January 22, 2008

"Three goals webmasters make, and why you should not make them yourself."

Maintaining a website or blog means you have to set goals from time to time. Whether it's goals with the amount of traffic you are - or are not - receiving, goals with the amount of content you provide, or even goals with the amount of goals you want to achieve, having goals for your site can mean growth for you.

Not surprisingly, webmasters tend to make goals for their website or blogs that are very similar. But what is surprising is that a lot of the goals webmasters tend to make aren't beneficial to them or their sites. So, to help you in your site goal process: here are three goals webmasters make, and why you should not make them yourself.

Get a specific number of visitors/subscribers.

Setting a goal to get a set number of visitors or subscribers isn't necessarily a horrible goal to make, but it does have a problem: you don't have much control over the outcome.

Sure, you can do everything in your power to get people to visit your website, but ultimately the amount of people who visit your website or subscribe to your blog is not up to you, and there is not much you can do about it.

Instead of setting a goal based on other people and variables that are out of your control, focus on a goal that you CAN control; like getting a certain amount of links (you can actively search out and get links to your site easily), or spending a certain amount of advertising dollars.

Don't set goals that you can't completely control the outcome of, you'll end up wasting more time and resources than if you set a goal that you can take complete action on.

Post new content every [insert random number] days.

Trying to get a specific number of site visitors or feed subscribers is slightly out of your control, so picking a goal that is more of a direct result of your actions is a must; unfortunately, setting a goal to put up a set amount of new content per [number].

It's great that you want to have new content on a scheduled basis, but setting such requirements for yourself can dramatically decrease the value of the content you are providing.

What happens if you wake up one morning and are too busy to write up some great and valuable content? What if there is a personal emergency and you never get around to perusing your content goal?
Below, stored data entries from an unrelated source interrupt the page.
r2SCAN meta-GGA predicts that an In atom (neighbours O at 2.07, 2.09, 2.10, 2.14 and 2.20 Å; nearest metal In at 3.27 Å) in a-InGaZnO4 (low density, 5.53 g/cc) (quenched, defect-free, sample ID 8) (remark: not checked against measurements; a learned potential made the glass) has an initial-state ΔBE(In 1s) vs. the In mean in the defect-free film of -0.06 eV.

Formula	Space group	Theory	Result
CsSn	P4̄3n	r²SCAN	one-dimensional rms displacement of Cs atoms at 298 K 0.203 angstrom; one-dimensional rms displacement of Sn atoms at 298 K 0.178 angstrom
BaMnB₂O₅	P2₁/c	r2SCAN+U	one-dimensional rms displacement of Ba atoms at 0 K 0.037 angstrom; one-dimensional rms displacement of Mn atoms at 0 K 0.044 angstrom; one-dimensional rms displacement of B atoms at 0 K 0.054 angstrom; one-dimensional rms displacement of O atoms at 0 K 0.061 angstrom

Simulation summary

DFT (PBE) run on Gd2CoGa4Al4 (P4/mmm), +3.6% shear strain between [110] and [001] finished: mean distance to the nearest neighbour = 2.721 Å, shortest distance from Co to its first shell of neighbours = 2.462 Å, longest distance from Co to its first shell of neighbours = 2.520 Å
PBE+D3(BJ) run on Hg7SSe6 (Imm2) finished: volume = 29 Å³ per atom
Calculated properties

MoTe2 (P-6m2), free-standing 2D crystal, layer number N = 1 by GLLB-SC => hole effective mass (harmonic mean over directions) 0.646 mₑ
Lu2SbPO8 (P-42m) by PBEsol (remark: doubtful) => hole effective mass (harmonic mean over directions) 2.848 mₑ
Cs2KMoCl6 (Fm-3m) by HSE06 => hole effective mass (harmonic mean over directions) 3.598 mₑ, maximum atom-resolved spin moment 2.534 μB
ordered ZnTe0.25Se0.75 (I4mm) by TASK => hole effective mass (harmonic mean over directions) 0.451 mₑ
B5P2AsBi2 (P1) by rSCAN => hole effective mass (harmonic mean over directions) 0.328 mₑ
ZnCN2 (R-3m) by PBEsol (remark: doubtful) => hole effective mass (harmonic mean over directions) 0.867 mₑ
ordered Li3PTe3.5Se0.5 (Pm) by PBEsol (remark: doubtful) => hole effective mass (harmonic mean over directions) 1.264 mₑ
CaInO2Cl (C2/m) by LDA (remark: doubtful) => hole effective mass (harmonic mean over directions) 3.683 mₑ
ordered MgS0.2Te0.8 (I-4m2) by mBEEF => hole effective mass (harmonic mean over directions) 0.588 mₑ
AgAl3As2Te2 (P-4m2) by HISS => hole effective mass (harmonic mean over directions) 0.652 mₑ
ordered W0.5Mo0.5S0.5Se1.5 (P21/m), free-standing 2D crystal, 4L by r2SCAN+D3(BJ)-ATM => hole effective mass (harmonic mean over directions) 0.889 mₑ
Li2HgSnS3Te (Cm) by r2SCAN => hole effective mass (harmonic mean over directions) 0.918 mₑ
Mg2Hg2Zn3CdS8 (Pm) by r2SCAN => hole effective mass (harmonic mean over directions) 0.528 mₑ, mixing energy relative to MgHgZn2S4 and MgHgCd2S4 in the R3m structure 2.766 meV atom⁻¹
CsO4I (I41/amd) by r2SCAN => hole effective mass (harmonic mean over directions) 4.313 mₑ
BaSr3Sb2O (I4mm) by TASK => hole effective mass (harmonic mean over directions) 0.375 mₑ
ordered Sn0.375Ge0.625Se (Cm) by TASK => hole effective mass (harmonic mean over directions) 0.474 mₑ
ordered Cd0.8Zn0.2S0.8Te0.2 (I-4m2) by r2SCAN+SOC => hole effective mass (harmonic mean over directions) 0.335 mₑ
GeScGaTe4 (I-4) by optB88-vdW (remark: doubtful: the gap is so narrow that the bands may be inverted) => hole effective mass (harmonic mean over directions) 0.617 mₑ
ordered Sn0.25Ge0.75SeS (P1) by rev-vdW-DF2 => hole effective mass (harmonic mean over directions) 0.469 mₑ, mixing energy relative to GeSeS and SnSeS in the Pc structure 1.116 meV atom⁻¹
PtSeO3 (P21/m) by mBJ => hole effective mass (harmonic mean over directions) 2.534 mₑ
Cs2Ga2As2O (C2/m) by PBEsol (remark: doubtful) => hole effective mass (harmonic mean over directions) 0.448 mₑ
K2NaGaH6 (Fm-3m) by SG4 => hole effective mass (harmonic mean over directions) 0.723 mₑ, polycrystalline shear modulus in the Voigt-Reuss-Hill approximation 21.95 GPa, modulus of elasticity (Hill average) 52.22 GPa, elastic constant C11 54.61 GPa, elastic constant C12 14.74 GPa, elastic constant C44 23.41 GPa
ordered CsAl0.25Ga0.75H2 (Cm) by PBEsol => hole effective mass (harmonic mean over directions) 0.252 mₑ, mixing energy relative to CsAlH2 and CsGaH2 in the Cmcm structure -2.866 meV atom⁻¹
Cs2PoAt6 (Fm-3m) by optB88-vdW (remark: doubtful) => hole effective mass (harmonic mean over directions) 0.763 mₑ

Simulation summary

BAl$_3$As$_4$ [Amm2] (-1.5% (100) biaxial strain) was studied in PBEsol, where its computed minimum direct energy gap equals 0.424 eV. Within PET-MAD-S 1.6 (machine-learned potential), Pb$_3$Si$_5$Ge$_8$ [Pmm2] is found to have an E$_f$ of 0.2 eV per atom. Within r²SCAN, PtHg2 [P4/mmm] (+3% uniaxial strain along [110], other dimensions held) is found to have an average nearest-neighbor distance of 2.844 angstrom, a shortest Pt–X distance (X in the first shell) of 2.844 angstrom and a first-shell Pt bond distance (max.) of 2.956 angstrom. MgSnO$_2$ [P3m1] was studied in PET-OMat-S (machine-learned potential), where its lowest ω$_{opt}$(Γ) (< 0 if imaginary) equals 90.19 cm-1. An isolated sheet of ordered In$_{0.75}$Ga$_{0.25}$Te$_{0.5}$Se$_{0.5}$ (uniaxially strained in-plane by -2%, normal to a shortest lattice vector) was studied in PBE+D3 (remark: doubtful), where its valence band maximum below the vacuum level equals 5.6 eV. InAl$_2$PAs$_2$ [Imm2] (+1.2% (010) biaxial strain) was studied in PBE, where its V/N equals 25 Å^3/atom. Within LDA, AlCu [P-6m2] (+1% uniaxial strain along [1-100]) is found to have a D(E) averaged from about 0.2 eV below to about 0.2 eV above E$_F$ of 0.228 states/eV per atom, a mean magnitude of the group velocity on the Fermi surface of 8.226 10⁵ m/s and an E(ε) − E(0) of 0.451 meV per atom. LiRhAl2 [Fm-3m] was studied in PET-OMAD-S (machine-learned potential), where its longitudinal wave velocity of the polycrystalline aggregate equals 6.113 km s⁻¹, its transverse sound velocity v$_t$ of the polycrystalline aggregate equals 3.306 km s⁻¹ and its Θ$_D$ (elastic) equals 463.1 K. Within PBE+U, MnV$_2$SnO$_6$ [P2$_1$/m] is found to have a computed E$_g$ sampled on the k-grid (possibly larger than the full-zone gap, set to 0 when less than 0.1 eV) of 0.85 eV. PbSnSeTe [P4/mmm] was studied in PET-OMat-S (machine-learned potential), where its V/N equals 32 Å^3/atom. Within PBE, TiTaNbC3 [P-3m1] (P-3m1 order with 33% unlike pairs) is found to have a D(E) averaged from about 0.4 eV below to about 0.4 eV above E$_F$ of 0.323 states/eV per atom. Within PBEsol, MnPtTe2 [Imm2] (+3.6% biaxial strain in the (001) plane) is found to have a V/N of 22 Å^3/atom. Within CHGNet 0.3.0 (machine-learned potential), MgZn$_2$O$_3$ [P3m1] (-1% (0001) biaxial strain) (remark: without LO-TO splitting) is found to have a highest-frequency Γ mode without LO–TO splitting of 572 cm-1. CaMn$_2$Se$_3$ [P$\bar{3}$m1] was studied in PET-OMat-S (machine-learned potential) (remark: not the ground state), where its Voigt–Reuss–Hill shear modulus equals 30.42 GPa, its VRH Young's modulus equals 77.89 GPa, its elastic stiffness coefficient c$_{11}$ equals 99.72 GPa, its elastic stiffness coefficient c$_{12}$ equals 41.54 GPa, its elastic stiffness coefficient c$_{13}$ equals 37.36 GPa and its elastic stiffness coefficient c$_{33}$ equals 100.2 GPa. Pd2Si [Fm-3m] was studied in PBE (remark: without LO-TO splitting), where its highest-frequency Γ mode without LO–TO splitting equals 303 cm-1. Within PBEsol, Sr$_2$LaTaO$_6$ [R$\bar{3}$] is found to have an electron effective mass m* of 0.67 m_e.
DFT results

Task: estimate the PET-OMat-S (machine-learned potential) result for Mg2Ge2PSbAs2 (space group C2).
Answer: polycrystalline transverse sound velocity 2.473 km s⁻¹ and Debye temperature Θ$_D$ from the average sound velocity 276.2 K

Q: What does SG4 give for the (10-10) face of Co$_3$IrNb$_2$ (space group P6$_3$/mmc) (12.3 Å slab) (remark: doubtful: it includes the strain energy of another functional's geometry)?
A: The surface energy σ is 2.87 J m-2.

When bulk CuSe2 (Pa-3) is measured, the band gap is 0 eV (a metal, no gap).
Task: estimate the DFT-PBEsol result for the (11-20) face of CuSe$_2$ (copper diselenide) (space group P6$_3$/mmc) (9.5 Å slab).
Answer: computed bandgap energy 0.00 eV

Task: estimate the PET-MAD-S 1.6 (machine-learned potential) result for Ga$_4$Pd$_4$La$_3$ (space group Immm) (remark: doubtful: it relaxed to a cell whose proportions differ from the given one's by over 8%).
Answer: formation energy -0.88 eV per atom

Task: estimate the DFT-r2SCAN result for Si substituting for Ga (site 2 of 3) in Sr2Au3Ga4Sb (space group C222) (1 in 12).
Answer: density of states N(E) averaged over approximately E$_F$ ± 0.4 eV 0.341 states/eV per atom

Task: estimate the BLYP+D3 result for SnAg$_2$Ba$_2$ (space group C2/c) (remark: doubtful: it includes the strain energy of another functional's geometry).
Answer: formation energy -0.54 eV per atom

Experiment gives undoped MgSe (zinc blende, F-43m) a band gap of 4.05 eV (300 K).
Task: estimate the optB88-vdW result for an arsenic atom occupying a selenium lattice site in MgSe (magnesium selenide) (space group P4$_2$/mnm) (1 of 16 replaced).
Answer: computed widest DOS gap near the Fermi level E$_F$ 1.673 eV and computed HOMO-LUMO energy gap ΔE$_{HL}$ 0.426 eV

Task: estimate the r2SCAN+D3(BJ)-ATM result for trigonal HfTa2Te8Zr (space group P-3m1).
Answer: density of states N(E) averaged over approximately E$_F$ ± 0.4 eV 0.432 states/eV per atom

Q: What does DFT-HSE06 give for a cadmium atom occupying an aluminum lattice site in ordered Hf$_3$In$_{0.5}$Al$_{0.5}$ (space group P4/mmm) (1 of 4 replaced)?
A: The density of states N(E) averaged over approximately E$_F$ ± 0.4 eV is 0.671 states/eV per atom.

Task: estimate the r2SCAN+rVV10 result for a two-dimensional (2D) nanosheet of CoCl$_3$ (cobalt trichloride) (space group R-3) (2L).
Answer: EA 5.42 eV

Task: estimate the HSE06+D3(BJ) result for a neutral chlorine vacancy defect in RhAg$_2$Cl$_6$ (space group R-3) (pure-element reservoirs, 36-atom supercell) (remark: doubtful: it includes the strain energy of another functional's geometry).
Answer: E$_f$ 0.69 eV

Task: estimate the DFT-HSE06 result for Ti substituting for Nb in Nb2Pd (space group Fmmm) (1 in 18).
Answer: energy of substitution 0.02 eV

Q: What does DFT-r2SCAN give for an iridium atom occupying an indium lattice site in In$_2$Si$_2$O$_7$ (indium pyrosilicate) (space group Fd-3m) (1 of 8 replaced)?
A: The energy of substitution is 4.01 eV.

Q: What does HSEsol give for the (100) face of ZnGdAsO (space group P4/nmm) (7.9 Å slab)?
A: The ionization potential (IP) is 4.05 eV.

Q: What does PET-MAD-S 1.6 (machine-learned potential) give for a neutral As vacancy (next to 2 Ga and 2 In) in InGa3NAs3 (space group Pm) (32-atom cell, from the pure elements)?
A: The E$_f$ is 1.25 eV.

Q: What does DFT-r2SCAN give for the (101) face of scheelite zirconium orthogermanate (8.8 Å slab)?
A: The computed lowest direct bandgap is 3.938 eV.

In the lab, Cu3Cr4LaO12 (Im-3) shows an ordered moment of 1.6 μB (for Cr, 5 K, neutron powder diffraction).
Task: estimate the DFT-HSE06 result for Cu$_3$Cr$_4$LaO$_{12}$ (space group Im-3) (remark: doubtful).
Answer: maximum local spin moment 2.318 Bohr magnetons

Q: What does DFT-PBEsol give for the (11-20) face of AlNb$_4$C$_2$P (space group P-6m2) (7.9 Å slab)?
A: The surface energy σ is 2.81 J m-2.

Task: estimate the MS-PBEl result for Cu$_4$Au$_5$Mg (space group P4/mmm).
Answer: density of states N(E) averaged over approximately E$_F$ ± 0.2 eV 0.311 states/eV per atom

Q: What does DFT (LDA) give for the (11-20) face of Zr$_2$Se (space group P6$_3$/mmc) (6.9 Å slab)?
A: The density of states N(E) averaged over approximately E$_F$ ± 0.2 eV is 1.015 states/eV per atom.

Q: What does DFT-r2SCAN give for the (100) face of Mn$_4$HfAs$_2$ (space group P4$_2$/mnm) (10.4 Å slab) (remark: doubtful: it includes the strain energy of another functional's geometry)?
A: The surface energy σ is 0.89 J m-2.

Q: What does SevenNet-0 (machine-learned potential) give for Cu$_3$NiCo$_2$ (space group P3m1) (remark: without LO-TO splitting)?
A: The highest Γ-point phonon frequency is 235 1/cm.

Q: What does DFT-HSE06 give for a (110)-oriented film of Cu$_2$La (about 13 Å thick, with germanium in place of the outermost copper)?
A: The E$_{vac}$ − E$_F$ is 3.65 eV.

Task: estimate the DFT-HSE06 result for Al$_7$Co$_2$Fe$_2$ (space group C2/m).
Answer: computed bandgap energy 0.00 eV

Q: What does mTASK give for I substituting for Se in RbCrSe2 (space group P-3m1) (1 in 18)?
A: The net spin magnetization integrated over the cell is 28 Bohr magnetons and the maximum local spin moment is 3.777 Bohr magnetons.

Q: What does EAM (force field) give for NiPt$_2$Fe$_3$ (space group P4/mmm)?
A: The volume per atom is 12.2 A^3/atom.

Q: What does optPBE-vdW give for In$_2$Ag$_2$Ba (space group Cmme)?
A: The density of states N(E) averaged over approximately E$_F$ ± 0.4 eV is 0.618 states/eV per atom.

Q: What does rMS-RPBEl give for ScTaO4 (space group Pmn21)?
A: The computed bandgap energy is 4.46 eV.

Task: estimate the DFT-HSE06 result for InTi$_6$Sb$_2$ (space group P-62m).
Answer: density of states N(E) averaged over approximately E$_F$ ± 0.4 eV 0.413 states/eV per atom

Experiment gives PtNbGe (Pnma) a band gap of 0 eV (metallic, no gap).
Task: estimate the MS-PBEl result for PtNbGe (space group P-6m2).
Answer: computed bandgap energy 0.00 eV

Task: estimate the DFT-r2SCAN result for a neutral La vacancy in MgLaNi2Si2 (space group P-3m1) (24-atom cell).
Answer: average displacement of first-nearest-neighbor atoms away from the defect site 0.003 Å and largest displacement magnitude among host-lattice atoms 0.090 Å

Q: What does r2SCAN+SOC give for the (101) surface of Mg5Pt3 (space group I4/mcm) (4.7 Å film)?
A: The E$_{vac}$ − E$_F$ is 3.72 eV.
DFT results

Crystal; Symmetry; Theory; Result
tetragonal GaAg2GeTe4; #82; r2SCAN+rVV10; "C11 56.1 GPa; C12 42.7 GPa; C13 40.0 GPa; C33 52.2 GPa; C44 6.1 GPa; C66 11.8 GPa"
orthorhombic AlLa3S6; #36; HSE06; computed energy gap 3.1 eV
triclinic Rb2In2B2P4O18H2; #2; HSE06; "computed smallest valence-to-conduction band separation at the same k-point 6.29 eV; computed band gap including spin-orbit coupling 6.26 eV"
orthorhombic AcHF4; #63; r2SCAN; "average Bader volume per Ac atom 20.6 Å^3; average Bader volume per H atom 0.9 Å^3; average Bader volume per F atom 16.2 Å^3"
Co2TiO4; Imma; r2SCAN+U; "C11 251 GPa; C12 98.9 GPa; C13 149 GPa; C22 332 GPa; C23 137 GPa; C33 226 GPa"
Zr2VFe3; R-3m; r2SCAN; "G-modulus 71.6 GPa; elastic modulus 180 GPa; transverse contraction ratio 0.25; density 7.22 g/cm3; bulk modulus 121 GPa; universal elastic anisotropy index 0.12"
Zr3IrAu2Zn3; P-62m; r2SCAN; DOS at EF 0.51 per eV per atom
tetragonal TaGeSi; #129; r2SCAN; DOS at EF 0.41 per eV per atom
orthorhombic ZnCa3P; #62; r2SCAN+rVV10; "minimum Ca–P interatomic distance 2.89 angstrom; minimum Ca–Zn interatomic distance 3.03 angstrom"
Ca2LaCu2Al7; R-3m; r2SCAN; "absolute value of eQV_zz/h at the lanthanum nucleus 44.9 MHz; highest ν_NQR(La) 9.62 MHz; Vzz(Cu) -1.01 ×10²¹ V/m²; electric field gradient asymmetry η at the copper nucleus 0.00; absolute value of eQV_zz/h at the copper nucleus 5.38 MHz; highest ν_NQR(Cu) 2.69 MHz"
half-Heusler SnAuTm; -; r2SCAN shifted to the HSE06 gap; "direct absorption coefficient at 589 nm 47 per μm; η_max of an ideal 0.5 μm thick solar cell (direct transitions only) 0.2 %"
orthorhombic VAgSe2; #57; r2SCAN; electron band mass 0.99 m_e
tetragonal TiSmGe; #129; r2SCAN; average interband contribution to Im(ε) in the 800–2500 nm range 18
tetragonal Ag2TlRb2Br7; #139; r2SCAN+rVV10; mean atomic volume 32 Å^3/atom
monoclinic HfCu2TeSe2; #12; r2SCAN+SOC; "VB spin splitting 0.00 meV; spin-splitting coefficient αVB 0.00 eV Å; conduction-band spin splitting 0.00 meV; k-linear conduction-band spin-splitting coefficient 0.00 eV Å"
tetragonal CuCoLa2N; #123; r2SCAN; mean atomic volume 20 Å^3/atom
Calculated properties

wurtzite ZnO with Li on 4.17% of the cation sites and B on 4.17% of the cation sites, stress-free, one quasi-random Zn44Li2B2O48 cell by r2SCAN+rVV10 -> effective coordination number of O 3.5, mean bond length of O 1.882 Å
bare monoclinic ZrO2(-111), ordered monolayer of the amine C18H39N (R-NH2 → RNH2*, R = octadecyl) by r2SCAN+rVV10 on rev-vdW-DF2 geometries (remark: not checked against measurements; a small difference, which magnifies errors) -> reaction energy per added molecule (on going from 2.25 to 4.51 per nm², negative if favourable) -2.2 eV
adsorbate-free m-ZrO2(-111), reaction Zr(acac)2* + Hacac(g) → Zr(acac)3* + H* (on O) at a top Zr atom (originally bonded to 6 O), 1.33 nm² cell by RPBE//r2SCAN+rVV10 (remark: not checked against measurements; a state may be metastable; crowded by its periodic images; the last uptake includes an O atom's return to its site) -> reaction energy of the ligand's uptake 0.67 eV
(2×1)-reconstructed Si(100) surface with each dimer atom capped by one H, O atom (in C2HF3O2; bonded to C, and to Si of the surface) of reacted CF3COOH (inserted into a surface Si-Si bond), coverage 0.85 per nm² by r2SCAN+rVV10 (remark: other products may be lower) -> bond length O-C 1.40 Å, bond length O-Si (to the surface) 1.67 Å, height above the adsorbate-free surface's top heavy atom 1.2 Å
perovskite SrSnO3, (111) film at 0% biaxial strain, space group Pnma, pseudocubic axes a ≤ b ≤ c by r2SCAN+rVV10 (remark: not checked against measurements) -> lattice constant a 4.035 Å, lattice constant b 4.039 Å, lattice constant c 4.039 Å, volume per formula unit 65.83 Å³, mean bond angle at the anions that join octahedra 158.0 degrees
amorphous SiO2 with 4.1 OH per nm², reaction O-H* + GeH4 → O-GeH3* + H2, 1.45 nm² cell, gas at 10 Pa by transition-state theory on optB88-vdW//r2SCAN+rVV10 (remark: not checked against measurements; one patch of a glass that a learned potential made; the slab has a lower form) -> log10 of the rate constant of desorption of the gaseous product in s⁻¹ (250 °C) 12.8
SrTiO3–CaZrO3 perovskite superlattice with (001) orientation, 1 and 1 cation planes in turn, stress-free by GGA-PBEsol (remark: not checked against measurements) -> energy relative to 0.5 perovskite SrTiO3 + 0.5 perovskite CaZrO3 130.7 meV per formula unit
gaseous C(OH), name: hydroxocarbon by ωB97X-D3(BJ) -> zero-point energy 0.375 eV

{"formula": "WTiO4", "sg": "Cmmm", "case": "+3% biaxial strain in the (010) plane", "xc": "r2SCAN meta-GGA", "near-Fermi-level density of states (DOS, window half-width ≈ 0.2 eV) [states/eV per atom]": 0.689, "average of the two in-plane principal stresses (tension taken as positive) [GPa]": 16.40}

* FeAl$_6$ (Cmcm): r2SCAN net magnetization 0.00 μB per atom
* LiScGe$_2$O$_6$ (Pbca): r2SCAN net magnetization 0.00 μB per atom
* Pd$_5$ZnAl$_2$ (Pbam): r²SCAN+rVV10 net magnetization 0.00 μB per atom
* Mg8Pb (I4/mmm): vdW-DF3-opt2 net magnetization 0.00 μB per atom
* ordered AlSb$_{0.5}$P$_{0.5}$ (I-42d): r2SCAN net magnetization 0.00 μB per atom
* FePt2 (I4/mmm): r²SCAN+rVV10 net magnetization 1.30 μB per atom
* Ag2CO3 (P21/m): r²SCAN+rVV10 net magnetization 0.00 μB per atom
* BaIn$_2$As$_2$ (P2/m): r2SCAN net magnetization 0.00 μB per atom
{"formula": "amorphous In-Zn oxide (In:Zn = 1:3)", "case": "Zn atom (bonded to 4 O; 3.83 Å from the defect) at interstitial H (charge +1; as a hydroxyl; nearest metals Zn at 2.3 Å, Zn at 2.3 Å, Zn at 2.5 Å, Zn at 2.5 Å and In at 2.6 Å)", "xc": "HSE06 on r2SCAN geometries", "remark": "such values missed their lab check; a learned potential made the glass", "QCC C_Q for Zn-67 [MHz]": 18.2}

{"formula": "aqueous-phase hydrolysis of the Si-O linkage by water in the Si(OSiH3)2F-OSiH3 cluster representing SiO2", "case": "3 additional explicit water molecules, pure water, associative mechanism", "xc": "ωB97M-V/C-PCM//B3LYP-D4", "remark": "this method missed its lab check", "overall free-energy barrier ΔG‡ (25 °C, largest climb from the reactants or any earlier minimum) [kJ mol⁻¹]": 77.3, "log10 of the pseudo-first-order Eyring rate constant per bond in s⁻¹ at 25 °C in pure water": -0.7}
{"formula": "aqueous cleavage of the Si-O bond of SiH2(OH)-OSiH3 (a cluster model of hydrogen silsesquioxane) by acid hydrolysis with H3O⁺", "case": "1 M etchant, 3 more waters treated explicitly, associative channel", "xc": "ωB97M-V/SMD//B3LYP-D4", "remark": "this method missed its lab check; probably too high, as the hydronium must stay beside the bond", "overall free-energy barrier ΔG‡ (25 °C, largest climb from the reactants or any earlier minimum) [kJ mol⁻¹]": 79.4, "log10 of the reaction rate per bond in 1/s from the Eyring equation at 25 °C with 1 M etchant": -1.1, "log10 k_Eyring (second order, per bond, k in L mol⁻¹ s⁻¹, dilute limit, 25 °C)": -1.1}
{"formula": "aqueous-phase Si–H scission of Si(OH)2F-H by the OH⁻ ion", "case": "1 M etchant, 3 more waters treated explicitly, associative channel", "xc": "ωB97M-V/SMD//B3LYP-D4", "remark": "this method missed its lab check", "overall free-energy barrier ΔG‡ (25 °C, largest climb from the reactants or any earlier minimum) [kJ mol⁻¹]": 46.6, "log10 of the reaction rate per bond in 1/s from the Eyring equation at 25 °C with 1 M etchant": 4.6, "log10 k_Eyring (second order, per bond, k in L mol⁻¹ s⁻¹, dilute limit, 25 °C)": 8.3}
{"formula": "aqueous cleavage of the Si-Ge bond of Si(OSiH3)2(GeH3)-GeH3 (a cluster model of SiGe under its native oxide) by F⁻", "case": "with 3 extra explicit water molecules and 1 M etchant, via an associative route other than the lowest route identified", "xc": "ωB97M-V/C-PCM//B3LYP-D4", "remark": "this method missed its lab check; ωB97M-V's barriers for Ge and SiGe are far above those from measured etch rates", "overall free-energy barrier ΔG‡ (25 °C, largest climb from the reactants or any earlier minimum) [kJ mol⁻¹]": 50.3}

Setting a goal for when to add new content - as well as how much to add - is setting yourself up for failure, and definitely de-valuing your website or blog.

Instead, set a broader goal that won't hinder your creativity, and that won't restrict you to avoiding personal issues. Setting a goal like "Have 100 articles online within four months" is broad enough to give you creative space, but still requires you to put effort into it.

Set [blank number] goals.

Regardless of the number and types of goals you may - or may not - have already been setting for your site, they won't mean anything if they aren't for your growth.

A lot of webmasters set goals and then get discouraged when they don't achieve those goals, so they make another goal to set more goals and reach them. Then, when they don't reach their new goals, the webmasters will either set even more unachievable goals, or give up on their website altogether.

You are not suppose to be creating goals that will be the fuel behind your site or marketing efforts; instead, you should be creating goals at times that you see fit. If you are not seeing much traffic coming into your blog, set a goal to buy more advertising and try to influence more traffic.

Ultimately settings goals for your website or blog are for YOU, nobody else and for no other reason.

Goals should be set with growth in mind - and not just in a traffic kind of way. You should be able to learn what makes your website great, and what doesn't work. You should be focusing on ways that YOU can learn to be a better webmaster or provide better content, not what you can do to make yourself temporarily happy.